He should. It's an "inconvenient truth".
Either that, or they see billions to be made in the trade of carbon emmission credits. It's Oil for Food all over again and the USA is the one that will be bled the most....
Wait a minute!
I thought this was 'settled science'.
Well if it's 'settled' than why isn't it 100% likely that it is caused by humans?
Guess it isn't as 'settled' as they've been telling us.
The only real questions are:
-what, if anything, will be the negative vs. positive effects (for humans) of continued warming? (it's not obvious that there are only negative effects, or even that negative would outweigh positive)
-what, if anything, can we do to alter the climate trend? (it's not obvious that we can actually do anything, or at least anything measurable)
-if there is something we can do to alter the climate trend, is it worth it, in cost-benefit terms, to do so? (it's not obvious that it is)
These are the only relevant questions. Figuring out whether humans have been "causing" whatever trend of the past 50 years does absolutely nothing to answer these three questions.
This refutes the UN study:
http://www.geocraft.com/WVFossils/ice_ages.html
My favorite part:
"Just how much of the "Greenhouse Effect" is caused by human activity?
It is about 0.28%, if water vapor is taken into account-- about 5.53%, if not.
This point is so crucial to the debate over global warming that how water vapor is or isn't factored into an analysis of Earth's greenhouse gases makes the difference between describing a significant human contribution to the greenhouse effect, or a negligible one.
Water vapor constitutes Earth's most significant greenhouse gas, accounting for about 95% of Earth's greenhouse effect (4). Interestingly, many "facts and figures' regarding global warming completely ignore the powerful effects of water vapor in the greenhouse system, carelessly (perhaps, deliberately) overstating human impacts as much as 20-fold.

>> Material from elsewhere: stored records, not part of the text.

crystal; space group; theory; result
BaCaCdSb2; Cmc21, No. 36; r2SCAN meta-GGA; "length of lattice vector a 4.754 angstrom; cell length b 18.82 angstrom; unit-cell edge length c 7.481 angstrom; crystallographic density Dx 5.293 g/cc; mean NN distance 3.074 angstrom"
KRb2Cu3As2; R-3m, No. 166; HSE06 hybrid DFT; calculated bandgap 2.1 eV
potassium hexafluoroiridate(V) (KIrF6); R-3m, No. 166; mTASK; net magnetization 0.2 μB per atom
P4Se4Br3Cl; Cm, No. 8; rVV10; heat of formation -0.2 eV atom⁻¹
Simulation summary

Within r2SCAN meta-GGA, the (001) face of LaNiGa2 (Cmmm) (terminated by a half layer of La2Ga over Ni2Ga3) is found to have an E_surf of 1.24 J m⁻².
The (001) surface of YMg2Co (P-1) (ending in Mg over Mg and Y) was studied in r2SCAN meta-GGA, where its E_surf equals 0.72 J m⁻².
The (0001) face of Sc8C3N (R-3m) (terminated by 4 Sc over C3N) was studied in r2SCAN meta-GGA, where its E_surf equals 1.31 J m⁻².
Within r2SCAN meta-GGA, the (100) surface of Ca3NiAg (P21/m) (ending in Ag over Ca) is found to have an E_surf of 0.62 J m⁻².
The (10-10) face of Au2Al2Sn (P63/mmc) (terminated by a half layer of Sn over AuAl) was studied in r2SCAN meta-GGA, where its E_surf equals 0.93 J m⁻².
The (010) face of ZrAuZnSn (Pmmm) (terminated by a half layer of AuSn over ZrZn) was studied in r2SCAN meta-GGA, where its E_surf equals 1.43 J m⁻².
The (100) surface of Sr3SiO5 (I4/mcm) (ending in Sr over 2 O) was studied in r2SCAN meta-GGA (remark: The ionisation energy lies outside the usual range, so it may be wrong), where its E_surf equals 1.11 J m⁻².
Within r2SCAN meta-GGA, the (001) surface of rutile TaO2 (P42/mnm) (ending in half a plane of TaO2 over TaO2) is found to have an E_surf of 1.42 J m⁻².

1. rhombohedral Ca3LiO6Os [R-3c]: rVV10 local spin moment on Os 1.26 Bohr magnetons [experimental value: ordered moment = 2.2 μB (for Os, neutron powder diffraction)]
2. rutile O2Os: optB86b-vdW local spin moment on Os 0.00 Bohr magnetons
3. pyrochlore KO6Os2: rev-vdW-DF2 local spin moment on Os 0.00 Bohr magnetons
4. CsOs2O6 [Fd-3m]: r²SCAN local spin moment on Os 0.69 Bohr magnetons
compound & space group & method & bandwidth of hyperbolic dispersion [eV] & ⟨ε2^inter⟩ (800–2500 nm) \\
\hline
Pd6CuAl5 & Immm & r2SCAN & 0.00 & 9.3 \\
La2ScPt4Ga3 & P-4m2, No. 115 & r2SCAN & 0.00 & 40 \\
Y3Ir2Zn9 & Immm, No. 71 & r2SCAN & 0.00 & 46 \\
Ca4AuIn3 & P4/mmm, No. 123 & r2SCAN & 0.00 & 22 \\
WPt3Zn2 & P4/mmm, No. 123 & r2SCAN & 0.00 & 34 \\
Sc2AsTe & R-3m, No. 166 & r2SCAN & 0.36 & 4.8 \\
MnNi2Ga2 & P-3m1, No. 164 & r2SCAN & 0.00 & 23 \\
Ca4Al3Sn & Pmm2 & r2SCAN & 0.12 & 19 \\
YCoNiSi2 & I-4m2 & r2SCAN & 0.00 & 23 \\
La2PdZn3Ga4 & P-4m2, No. 115 & r2SCAN & 0.00 & 33 \\
Mg8Au2Al & Imm2, No. 44 & r2SCAN & 0.00 & 35 \\
MnFe2 & I41/amd & r2SCAN & 0.00 & 61 \\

Simulation summary

We ran r²SCAN on rhombohedral Al₁₀Cu₄Ru (R3̄m) (ε_biax = +2.4% in the (0001) plane) and found that its calculated band gap E_g is 0.0 eV. When monoclinic Sn₂TiHfS₈ (C2/m) (strained +4.5% in shear between [100] and [010]) is calculated with GGA-PBE (remark: doubtful: the gap is so narrow that the bands may be crossed or inverted), the calculated band gap E_g is 0.1 eV. When CuSn2 (I4/mmm) (on the lattice of AgSn2) is calculated with TPSS, the calculated band gap E_g is 0.0 eV. When trigonal NbTiHfN₃ (P3̄m1) (uniaxial [0001] strain of +1.5%) is calculated with LDA, the calculated band gap E_g is 0.0 eV.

Water vapor is 99.999% of natural origin. Other atmospheric greenhouse gases, carbon dioxide (CO2), methane (CH4), nitrous oxide (N2O), and miscellaneous other gases (CFC's, etc.), are also mostly of natural origin (except for the latter, which is mostly anthropogenic).

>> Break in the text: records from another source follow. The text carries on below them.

First-principles data

cubic Hg3Se2Cl2(3 0 1) surface in I213, cubic was studied in r²SCAN+rVV10, where its surface energy equals 0.4 J/m2.

tetragonal CaHgZn2Te4(1 0 3) surface in I-42m, tetragonal was studied in r²SCAN+rVV10, where its surface energy equals 0.4 J/m2.

The (1 0 3) surface of pyrazine (C4H4N2) was studied in r²SCAN+rVV10, where its surface energy equals 0.2 J/m2.

Within r²SCAN, tetragonal Mo3Si4(1 1 0) surface in I4/mmm, tetragonal is found to have a surface energy of 2.2 J/m2.

Within r²SCAN+rVV10, orthorhombic Mn3Ni5(0 0 1) surface in Cmmm, orthorhombic is found to have a surface energy of 2.7 J/m2.

rhombohedral Ca3Mg2Ni13(10-17) surface in R-3m, rhombohedral was studied in r²SCAN, where its surface energy equals 1.6 J/m2.

monoclinic CrMnSi2(1 0 0) surface in P21, monoclinic was studied in r²SCAN, where its surface energy equals 1.9 J/m2.

Within r²SCAN+D4, the (111) surface of C3N3Cl3 in C2/c is found to have a surface energy of 0.1 J/m2.

Within r²SCAN, hexagonal TaCu2(11-20) surface in P6/mmm, hexagonal is found to have a surface energy of 2.5 J/m2.

orthorhombic Mg3Cu3Ga8(0 0 1) surface in Immm, orthorhombic was studied in r²SCAN, where its surface energy equals 0.8 J/m2.

tetragonal HfNi4As2(1 1 1) surface in P42/mnm, tetragonal (spin-unpolarized) was studied in r²SCAN, where its surface energy equals 1.6 J/m2.

Within r²SCAN, anti-CdI2-type Ta2C(0001) surface is found to have a surface energy of 3.1 J/m2.

Within r²SCAN, rhombohedral MgZrO3(11-20) surface in R3c, rhombohedral is found to have a surface energy of 1.7 J/m2.

monoclinic C6O2F4(1 1 0) surface in P21/c, monoclinic was studied in r²SCAN+rVV10, where its surface energy equals 0.2 J/m2.

Within r²SCAN, tetragonal Ag2GaBS4(1 0 1) surface in I-4, tetragonal is found to have a surface energy of 0.4 J/m2.

Within r²SCAN, orthorhombic Ti3NbC4(2 0 1) surface in Cmmm, orthorhombic is found to have a surface energy of 1.6 J/m2.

Human activites contribute slightly to greenhouse gas concentrations through farming, manufacturing, power generation, and transportation. However, these emissions are so dwarfed in comparison to emissions from natural sources we can do nothing about, that even the most costly efforts to limit human emissions would have a very small-- perhaps undetectable-- effect on global climate."
I think if the U.S. would cut off funding of the UN, a LOT of the global warming, along with the corruption and extortion of tax dollars, would cease.